U.S.: Kroger sues Lidl for trademark infringement
Germany-based discount retailer Lidl may only have entered the U.S. market a few weeks ago, but the supermarket chain has already got tied up in legal action brought by rival Kroger over alleged trademark infringement.
In a lawsuit filed on June 30 in the U.S. District Court for the Eastern District of Virginia in Richmond, U.S.-based Kroger claimed Lidl's 'Preferred Selection' brand label too closely resembled its own 'Private Selection' label.
The court filing said Kroger first used the 'Private Selection' mark "at least as early as twenty years ago", adding "the use of said mark has grown continuously and extensively since then."

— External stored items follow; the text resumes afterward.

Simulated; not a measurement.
{"formula": "CaV4O10", "space_group": "Pmm2", "property": "relaxed structure and formation energy", "method": {"name": "r²SCAN", "program": "dft", "known_error": "On oxides and halides in our tests, it missed measured formation enthalpies by 0.07 eV per atom and volumes by 1% on average. Its competing phases and elements may have used any of our builds. Put on one zero, their energies agreed within 0.13 meV per atom in nine of ten, but about one magnetic run in fifty ended in another state."}, "notes": ["A learned potential took the relaxation's first steps, and DFT finished it. No distortion of lower symmetry was looked for, except any that an order of spins or orbitals brings, so the crystal may be unstable against one.", "The hull is built from a list of measured and predicted phases of these elements, in the same method. Most of those were relaxed by a learned potential and then loosely by DFT, which in a few left the potential's cell as it was.", "In our tests the cohesive energies of 22 transition metals missed by 0.4 eV per atom on average, and a compound carries its elements' errors in proportion.", "The states at the Fermi level are averaged over about 0.1 eV.", "A label such as V1 counts that element's sites, in the structure's order.", "The formation energy is relative to fcc Ca, bcc V and O₂ molecules.", "Without a U, r²SCAN can turn an insulating oxide or halide with moments into a metal.", "r²SCAN can give a metal moments that are too large, or that the real one lacks, and can choose the wrong order."], "caution": "Some of these results are doubtful; see the notes after them.", "structure": {"cell": {"a": 3.585, "b": 11.292, "c": 4.75}, "sites": [["Ca", "1a", 0, 0, 0], ["V", "2g", 0, 0.3487, 0.2234], ["V", "2h", 0.5, 0.1552, 0.4615], ["O", "1b", 0, 0.5, 0.3187], ["O", "1c", 0.5, 0, 0.3141], ["O", "2g", 0, 0.1726, 0.3316], ["O", "2g", 0, 0.3469, 0.8915], ["O", "2h", 0.5, 0.1274, 0.801], ["O", "2h", 0.5, 0.3192, 0.3416]], "relaxed_in": "r²SCAN", "before_relaxation": {"source": "a calculated one from the Alexandria database", "space_group": "Pmm2", "cell": {"a": 3.63, "b": 11.484, "c": 5.017}, "sites": [["Ca", "1a", 0, 0, 0], ["V", "2g", 0, 0.3495, 0.2377], ["V", "2h", 0.5, 0.1536, 0.4604], ["O", "1b", 0, 0.5, 0.3436], ["O", "1c", 0.5, 0, 0.2985], ["O", "2g", 0, 0.1765, 0.3217], ["O", "2g", 0, 0.3531, 0.9171], ["O", "2h", 0.5, 0.1238, 0.7897], ["O", "2h", 0.5, 0.3212, 0.347]]}}, "values": {"formation_energy_eV_per_atom": -2.706, "energy_above_hull_meV_per_atom": 41, "cohesive_energy_eV_per_atom": 5.98, "band_gap_eV": 0.0, "states_at_fermi_level_per_eV_per_atom": 0.29, "unenhanced_sommerfeld_coefficient_mJ_per_K2_per_mol_of_atoms": 0.69, "density_g_per_cm3": 3.49, "volume_Å3_per_atom": 12.82, "magnetic_order": "antiferromagnetic", "kind_of_order_is_decided_in_this_method": false, "net_moment_μB_per_formula_unit": 0.0, "dimensions_of_bonding": 3, "is_polar": true, "nearest_neighbours_Å": {"V–O": 1.58, "Ca–O": 2.33}, "neighbours": {"Ca": "8 O (2 at 2.33, 4 at 2.49 and 2 at 2.51 Å)", "V1 and V2": "5 O (1 at 1.58 to 1.64 and 4 at 1.77 to 2.05 Å) [VO₅ square pyramid]", "O1": "2 V at 1.77 Å (150° apart)", "O2": "2 V at 1.89 Å (136° apart) and 2 Ca at 2.33 Å", "O3": "3 V (2 at 1.91 and 1 at 2.05 Å) and 1 Ca at 2.51 Å", "O4": "1 V at 1.58 Å", "O5": "1 V at 1.64 Å and 2 Ca at 2.49 Å", "O6": "3 V (2 at 1.91 and 1 at 1.94 Å)"}, "shortest_distances_of_other_pairs_Å": {"V–V": 3.04, "Ca–V": 3.33, "Ca–Ca": 3.59}, "lowest_mixture_of_other_formulas": [{"formula": "V6O13", "space_group": "C2/m", "share_of_atoms": 0.633, "formation_energy_eV_per_atom": -2.591, "structure_is_from": "the Materials Project"}, {"formula": "Ca2V2O7", "space_group": "P-1", "share_of_atoms": 0.367, "formation_energy_eV_per_atom": -3.016, "structure_is_from": "the Materials Project"}], "energy_above_that_mixture_meV_per_atom": 41}, "notes_on_the_results": {"notes": ["Through its 8 O, Ca shares faces with 2 Ca, edges with 4 V, and corners with 6 V. Through its 5 O, V1 shares edges with 2 V, and corners with 1 Ca and 3 V (V–O–V 140 to 150°). Through its 5 O, V2 shares edges with 2 Ca and 2 V, and corners with 2 Ca and 3 V (V–O–V 136 to 140°).", "Learned potentials relaxed some other structures of this formula and put them higher, and DFT didn't calculate them, so one may still be lower.", "The magnetic order is undecided, since the lowest states are too close to rank with confidence.", "Its Fermi level lies about 0.7 eV above a gap of about 1.7 eV, with 4 electrons between them for every 30 atoms, and about 0.2 eV below a gap of about 0.4 eV, with 2 holes between them for every 30 atoms."]}, "run_times": {"relaxation_and_ground_state": ["The learned potential PET-OMat, first guess at the structure, which DFT may not use (15 atoms): 12 s on 4 vCPUs (AMD EPYC).", "r²SCAN single point, 6 runs (15 atoms): from 14 s (140 k-points, spin-polarised, light settings) to 33 s (168 k-points, spin-polarised, light settings) on 4 vCPUs (AMD EPYC), summing to 2.0 min.", "r²SCAN single point, 25 runs (spin-polarised): from 10 s (15 atoms, 180 k-points, light settings) to 1.8 min (30 atoms, 288 k-points) on 16 vCPUs (AMD EPYC), summing to 11 min.", "r²SCAN relaxation, 5 runs (spin-polarised): from 34 s (15 atoms, 216 k-points, 5 steps) to 3.3 min (30 atoms, 288 k-points, 7 steps) on 16 vCPUs (AMD EPYC), summing to 8.4 min.", "r²SCAN single point, 6 runs (30 atoms, spin-polarised, light settings): from 29 s to 40 s (both of those: 84 k-points) on 16 vCPUs (AMD EPYC), summing to 3.3 min.", "r²SCAN relaxation (30 atoms, 96 k-points, spin-polarised, 7 steps): 3.6 min on 16 vCPUs (AMD EPYC).", "r²SCAN single point with band energies (30 atoms, 288 k-points, bands at 133 k-points, spin-polarised): 2.5 min on 16 vCPUs (AMD EPYC).", "Together these used 7.9 vCPU-hours."]}}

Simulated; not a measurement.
{"formula": "Ge3SeS2", "space_group": "P2_1/m", "property": "large polarons", "method": {"name": "r²SCAN+rVV10, by Fröhlich's model and Feynman's solution of it, from the band masses, the Born charges and the vibrations at Γ, with the response to a field in r²SCAN", "program": "dft", "known_error": "In our tests on six simple semiconductors and halides, the electrons' coupling lay within 20% of the value that follows from measurements in five (listed by Devreese, arXiv:cond-mat/0004497) and was half of it in CuCl (whose measured phonon we took from memory), and holes, edges of d or f bands and compounds of Pb, Bi or Po weren't tested."}, "notes": ["Spin–orbit coupling is left out. Where an edge is made of the levels of Se, other than s levels, it can change that carrier's mass severalfold, and the other values change with the mass.", "Masses are in electron masses, at the polar phonons' energy from each band edge, and α is the Fröhlich coupling. The model leaves out short-range forces, which can trap a carrier whatever its α.", "Here k is in the reciprocal vectors of the cell that is given."], "caution": "Some of these results are doubtful; see the notes after them.", "values": {"electron_frohlich_coupling": 0.402, "electron_polaron_binding_meV": 11, "electron_polaron_mass_m_e": 0.21, "hole_frohlich_coupling": 0.802, "hole_polaron_binding_meV": 23, "hole_polaron_mass_m_e": 0.88, "mean_longitudinal_polar_phonon_meV": 29}, "structure": {"cell": {"a": 5.785, "b": 3.664, "c": 12.435, "beta": 98.87}, "sites": [["Ge", "2e", 0.1215, 0.25, 0.1519], ["Ge", "2e", 0.255, 0.25, 0.4931], ["Ge", "2e", 0.3393, 0.25, 0.8312], ["Se", "2e", 0.5227, 0.25, 0.2841], ["S", "2e", 0.7333, 0.25, 0.9491], ["S", "2e", 0.9478, 0.25, 0.6117]], "relaxed_in": "r²SCAN+rVV10", "starting_structure": "a calculated one from the Alexandria database"}, "ground_state": {"method": "r²SCAN+rVV10", "program": "dft", "energy_above_hull_meV_per_atom": 64, "magnetic_order": "none"}, "notes_on_the_results": {"notes": ["ε∞ is 12.69 and ε₀ is 24.8, and 1/ε∞ − 1/ε₀, as a mean over directions, is 0.0380. The longitudinal polar modes that screen most lie between 20 and 38 meV.", "Electrons, at a point near k = (0.35, 0, 0.38): the conductivity mass is 0.19, and α uses ⟨√m⟩² = 0.22. Summed over the polar modes, α is 0.40, and with a mean phonon of 28 meV the length √(ħ/2mω) is 25.1 Å. The polaron is bound by 11.3 meV, and its mass is 0.21. By direction and band, the masses run from about 0.13 to 0.59 or more, so one mass stands for them only roughly.", "Holes, at the zone-boundary point k = (0, 0, 0.5): the conductivity mass is 0.73, and α uses ⟨√m⟩² = 0.90. Summed over the polar modes, α is 0.80, and with a mean phonon of 28 meV the length √(ħ/2mω) is 12.2 Å. The polaron is bound by 23.0 meV, and its mass is 0.88. With the band's anisotropy, the coupling is taken to add to the polaron's mass as α = 1.03 would in a round band. By direction and band, the masses run from about 0.32 to 2.4 or more, so one mass stands for them only roughly.", "With so narrow a calculated gap, ε∞ and a light band's mass can be far off, and the polarons' values with them.", "The remaining notes are on the crystal's structure and ground state.", "At its size, the gap in r²SCAN+rVV10 is typically 20 to 40% too narrow, by our tests, and can be under half the real one."]}, "run_times": {"this_property": ["r²SCAN+rVV10 finite-difference Γ-point phonons with their ground state (12 atoms, 100 k-points): 2.3 min on 16 vCPUs (AMD EPYC).", "r²SCAN DFPT permittivity and Born charges with their ground state (12 atoms, 100 k-points, further k-points of its own for the field's response): 72 s on 16 vCPUs (AMD EPYC).", "r²SCAN+rVV10 single point with band energies, 3 runs (12 atoms, 100 k-points): from 11 s (bands at 20 k-points) to 13 s (bands at 105 k-points) on 16 vCPUs (AMD EPYC), summing to 36 s.", "r²SCAN+rVV10 single point with band energies (12 atoms, 100 k-points, bands at 1 k-point): 14 s on 4 vCPUs (AMD EPYC).", "Together these used 66 vCPU-minutes."]}}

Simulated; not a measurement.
{"formula": "KUCl4", "space_group": "C2/c", "property": "electric field gradients and quadrupole couplings", "method": {"name": "r²SCAN+U (U = 1 eV on uranium)", "program": "dft", "known_error": "In our tests on 74 crystals, none a known magnet or with a U, 83 quadrupole couplings lay typically 10% from the measured ones, but small ones can be far off, and in four salts with nearly degenerate d orbitals Fe's Mössbauer splittings were mostly 1.6 to 3 times too large."}, "notes": ["The gradients are for atoms at rest. Vzz is the tensor's principal value of largest size. A coupling is the size of eQVzz/h, for the isotope's tabulated quadrupole moment Q (Stone, IAEA, INDC(NDS)-0833, 2021). A site's number counts its element's sites in the structure's order.", "Spin–orbit coupling is left out, which can move the gradients at and beside U. In our tests it moved some heavy elements' by next to nothing, and Bi's in Bi₂Se₃ by over half.", "The gradients are those of the magnetic state, whose order, uneven filling of the orbitals or slight distortion can give a site a gradient or an asymmetry that the structure's symmetry forbids. Where it makes a site's atoms differ, the largest is given. An NQR line leaves out the hyperfine field of that order, which would split it.", "The remaining notes are on the crystal's structure and ground state.", "The ground state's moments on uranium are the spins alone, without the orbital moments that spin–orbit coupling brings. The real moments on uranium, and their order, may be quite different, or they may vanish.", "The ground state's two gaps alone don't show whether spin–orbit coupling has inverted the bands.", "In our tests on UO₂, CeO₂ and CeF₃, the gap in r²SCAN+U was about 1 to 3 eV too narrow (against the measured gaps in Chen and Kaltsoyannis, J. Phys. Chem. C 126, 11426, 2022; Lukens et al., Chemical Science, 2023; and Itoh et al., Journal of Luminescence, 2009).", "r²SCAN+U can choose the wrong magnetic order, or give one to a crystal that really has none."], "caution": "The crystal's structure or ground state is in some doubt; see the notes after the results.", "values": {"sites": {"K": {"Vzz_1e21_V_per_m2": 0.76, "asymmetry": 0.52, "isotope": "39K", "quadrupole_coupling_size_MHz": 1.11, "highest_NQR_line_MHz": 0.58}, "U": {"Vzz_1e21_V_per_m2": null}, "Cl1": {"Vzz_1e21_V_per_m2": -6.5, "asymmetry": 0.43, "Vzz_axis": "at 88° to its shortest bond (to U)", "isotope": "35Cl", "quadrupole_coupling_size_MHz": 12.8, "highest_NQR_line_MHz": 6.62}, "Cl2": {"Vzz_1e21_V_per_m2": -6.96, "asymmetry": 0.33, "Vzz_axis": "at 88° to its shortest bond (to U)", "isotope": "35Cl", "quadrupole_coupling_size_MHz": 13.7, "highest_NQR_line_MHz": 6.99}}}, "structure": {"cell": {"a": 9.316, "b": 13.415, "c": 6.865, "beta": 123.1}, "sites": [["K", "4e", 0, 0.1399, 0.25], ["U", "4e", 0, 0.5049, 0.25], ["Cl", "8f", 0.0941, 0.3367, 0.5606], ["Cl", "8f", 0.2186, 0.054, 0.7852]], "relaxed_in": "r²SCAN+U (U = 1 eV on uranium)", "starting_structure": "a calculated one from the Alexandria database"}, "ground_state": {"method": "r²SCAN+U", "program": "dft", "energy_above_hull_meV_per_atom": 93, "magnetic_order": "ferromagnetic", "kind_of_order_is_decided_in_this_method": false}, "notes_on_the_results": {"notes": ["In 10²¹ V/m², Vzz comes out as −10.4 (asymmetry 0.27) at U. That isn't given as a value, since the f shell may be partly filled, and this calculation can't be relied on for which of its orbitals are filled.", "By Löwdin's projections, Cl1's p orbital along the axis of Vzz holds 1.90 electrons, and the two across it 1.78 each on average; Cl2's p orbital along the axis of Vzz holds 1.91 electrons, and the two across it 1.78 each on average. These counts move charge from anions to cations, so they compare only between sites with like neighbours, and to about 0.03 electron. In our tests an imbalance of under 0.2 electron followed the gradient poorly.", "The remaining notes are on the crystal's structure and ground state.", "The crystal lies 93 meV per atom above another structure of this formula, one from our own calculations in space group Pnma.", "The magnetic order is undecided, since the lowest states are too close to rank with confidence.", "The electrons with a U may settle in several states, and this is the lowest that a search found in this cell."]}, "run_times": {"this_property": ["r²SCAN+U single point with electric field gradients (12 atoms, 120 k-points, spin-polarised): 76 s on 16 vCPUs (Intel Xeon).", "r²SCAN+U single point (12 atoms, 120 k-points, spin-polarised): 53 s on 16 vCPUs (Intel Xeon).", "Together these used 34 vCPU-minutes."]}}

"By oral and written communications between Kroger and Lidl in-house counsel and outside counsel, Kroger objected to Lidl’s registration and/or use of the PREFERRED SELECTION mark and logo," the filing said.
Kroger also said Lidl's mark and logo would be "likely to cause confusion, likely to cause dilution, and constitute unfair competition."
It claimed Lidl's actions "have caused and...will continue to cause serious and irreparable injury to Kroger, for which there is no adequate remedy at law," according to the filing.
Kroger has charged Lidl with federal trademark and service mark infringement, unfair competition, dilution, and violation of the Virginia Consumer Protection Act.
In comments sent to Fresh Fruit Portal, Kroger's head of corporate communications Kristal Howard highlighted the high sales figures of the company's own-branded products.
"The Kroger Co. and our family of stores are extremely proud of Our Brands," she said.
"In 2016, we sold a record-setting 8.2 billion Our Brands units, which equates to our customers choosing to add 1.25 million of our exclusive products to their shopping carts every hour that our stores are open.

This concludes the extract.